[Date Prev][Date Next][Thread Prev][Thread Next][Date Index][Thread Index]

Re: [Condor-users] condor view reporting strange errors



On Tue, Aug 01, 2006 at 04:21:41PM +0100, Dr Ian C. Smith wrote:
> Hi,
> 
> I've recently been getting error reports from our condor view
> server of the form
> 
> "/opt/condor/sbin/condor_collector" on "ulgp1.liv.ac.uk" died due to signal 
> 11.
> Condor will automatically restart this process in 10 seconds.
> 
> *** Last 20 line(s) of file CollectorLog:
> 8/1 15:58:53 		Error while removing ad
> 8/1 15:58:53 		**** Removing stale ad: "< ulgbc1.liv.ac.uk , 38.253.100.129 
> >"
> 8/1 15:58:53 		Error while removing ad
> 8/1 15:58:53 		**** Removing stale ad: "< ulgbc2.liv.ac.uk , 38.253.100.82 
> >"
> 8/1 15:58:53 		Error while removing ad
> 
> These machines aren't "real" execute hosts but represent clusters which can
> be reached using Condor-G. The classads for them are generated by a cron 
> from
> Globus MDS info.

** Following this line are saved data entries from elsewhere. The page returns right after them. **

DFT results

LaRu2Al2B (P4/mmm) / r²SCAN / formation energy -0.7 eV per atom
rhombohedral CuNa3F6 (R-3, No. 148) / r2SCAN+U+rVV10 / formation energy -2.5 eV per atom
HfTa3C2 (P-3m1) / r²SCAN / formation energy -0.7 eV per atom
orthorhombic V3La5O7S6 (Pmmn, No. 59) / r²SCAN / formation energy -2.8 eV per atom
tetragonal AlCuSiSe4 (I-4, No. 82) / HSE06 / formation energy -0.7 eV per atom
orthorhombic MoScO4 (Pbcn, No. 60) / r2SCANh / formation energy -2.8 eV per atom
monoclinic ZnGeAsP (Cc, No. 9) / r²SCAN / formation energy -0.3 eV per atom
Mo2Te3Se (P3m1) / r2SCAN+rVV10 / formation energy -0.4 eV per atom
Ba2CoSi2O7 (P-421m) / r²SCAN / formation energy -2.9 eV per atom
Sn3Sb4 (R-3m) / r2SCAN+rVV10 / formation energy 0.0 eV per atom
orthorhombic CaSiSbP (I212121, No. 24) / r²SCAN / formation energy -0.5 eV per atom
cubic TaNdRa2O6 (Fm-3m, No. 225) / r²SCAN / formation energy -3.3 eV per atom
ZrTi2O6 (P1) / r2SCAN+U / formation energy -3.5 eV per atom
PbFe3(PO4)(SO4)(OH)6 (R3m) / r2SCAN+U / formation energy -1.6 eV per atom
η-Ti3N2 (R-3m, No. 166) / r²SCAN / formation energy -1.7 eV per atom
tetragonal Sn4LiTe5 (I4/mmm, No. 139) / r2SCAN+rVV10 / formation energy -0.4 eV per atom
YIn7Ga24O48 (Cm) / B3LYP / formation energy -1.9 eV per atom
trigonal MnLaSbO6 (P312, No. 149) / HSE06 / formation energy -2.2 eV per atom
tetragonal SnPbMg2P4 (I-4, No. 82) / r²SCAN / formation energy -0.3 eV per atom
Cd2SnSiN4 (Pmn21) / r²SCAN / formation energy -0.3 eV per atom
orthorhombic CoSmGe2 (Cmcm, No. 63) / r²SCAN / formation energy -0.6 eV per atom
orthorhombic CuCaSi2 (Cmcm, No. 63) / r²SCAN / formation energy -0.4 eV per atom
tetragonal Zn3P2S8 (P-4n2, No. 118) / r²SCAN / formation energy -0.6 eV per atom
monoclinic Sn2MnLu (P21/m, No. 11) / r²SCAN / formation energy -0.2 eV per atom
rhombohedral InSiSe3 (R-3, No. 148) / HSE06+D3 / formation energy -0.6 eV per atom
Ba4Au7SbF32 (P1) / r²SCAN / formation energy -2.2 eV per atom
orthorhombic Zr2HfN (C2221, No. 20) / r²SCAN / formation energy -1.0 eV per atom
tetragonal AlCd2AgSe4 (I-42m, No. 121) / r2SCAN+rVV10 / formation energy -0.7 eV per atom
tetragonal BaO2 (I4/mmm) / r²SCAN / formation energy -2.1 eV per atom; vs measured: formation enthalpy = -634.3 kJ/mol, or -2.191 eV/atom (single crystal, 298 K)
orthorhombic NiSmSi2 (Cmcm, No. 63) / r²SCAN / formation energy -0.9 eV per atom
triclinic ordered Hf0.25Zr1.75MoO12P2 (P1, No. 1) / HSE06 / formation energy -2.8 eV per atom
CuAlSnS4 (Imma) / r2SCAN+rVV10 / formation energy -0.8 eV per atom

Computed values

r2SCANh predicts that open-framework silicon (Si24) (Cmcm) ([001] axis strained uniaxially by +1.6%) has a theoretical smallest direct gap of 1.244 eV. Experimentally, unstrained Si (Cmcm) has a smallest direct gap of 1.39 eV (powder, optical absorption edge).
HSE06+D3 gives C2N2O (Cmce) a mean electron mass of 0.92 m_e.
MACE-MPA-0 (machine-learned potential) predicts that ordered In₀.₅Ga₀.₂₅Al₀.₂₅Sb (Amm2) has an energy of formation of -0.1 eV/atom.
DFT-PBEsol predicts that Ba3LiMg4 (P4/mmm) has an energy of formation of 0.0 eV/atom.
DFT-r2SCAN gives LaLuAl2O6 (P-3m1) (at 20 GPa) a volume of 11 Å³/atom.
DFT-PBEsol gives ordered Mo₀.₅W₀.₅Pt₂Si₃ (Pm) a theoretical band gap of 0.0 eV.
DFT-PBEsol predicts that In₆WO₁₂ (R3̄) (+3.6% [0001] uniaxial strain, lateral dimensions fixed) has a theoretical band gap of 1.6 eV.
PBEsol+SOC predicts that YFeB (P4/nmm) (+3% biaxial strain parallel to (001), zero out-of-plane strain) has a net moment of 0.0 μB/atom.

The classads are updated every 5 minutes. Things seemed ok
> until I added StartdIpAddr attribute in the classads in response to another
> error. Could this have something to do with it ?
> 

Yes. Upgrade to 6.8.0, which fixes some bugs with the StartdIpAddr handling
in the collector.

-Erik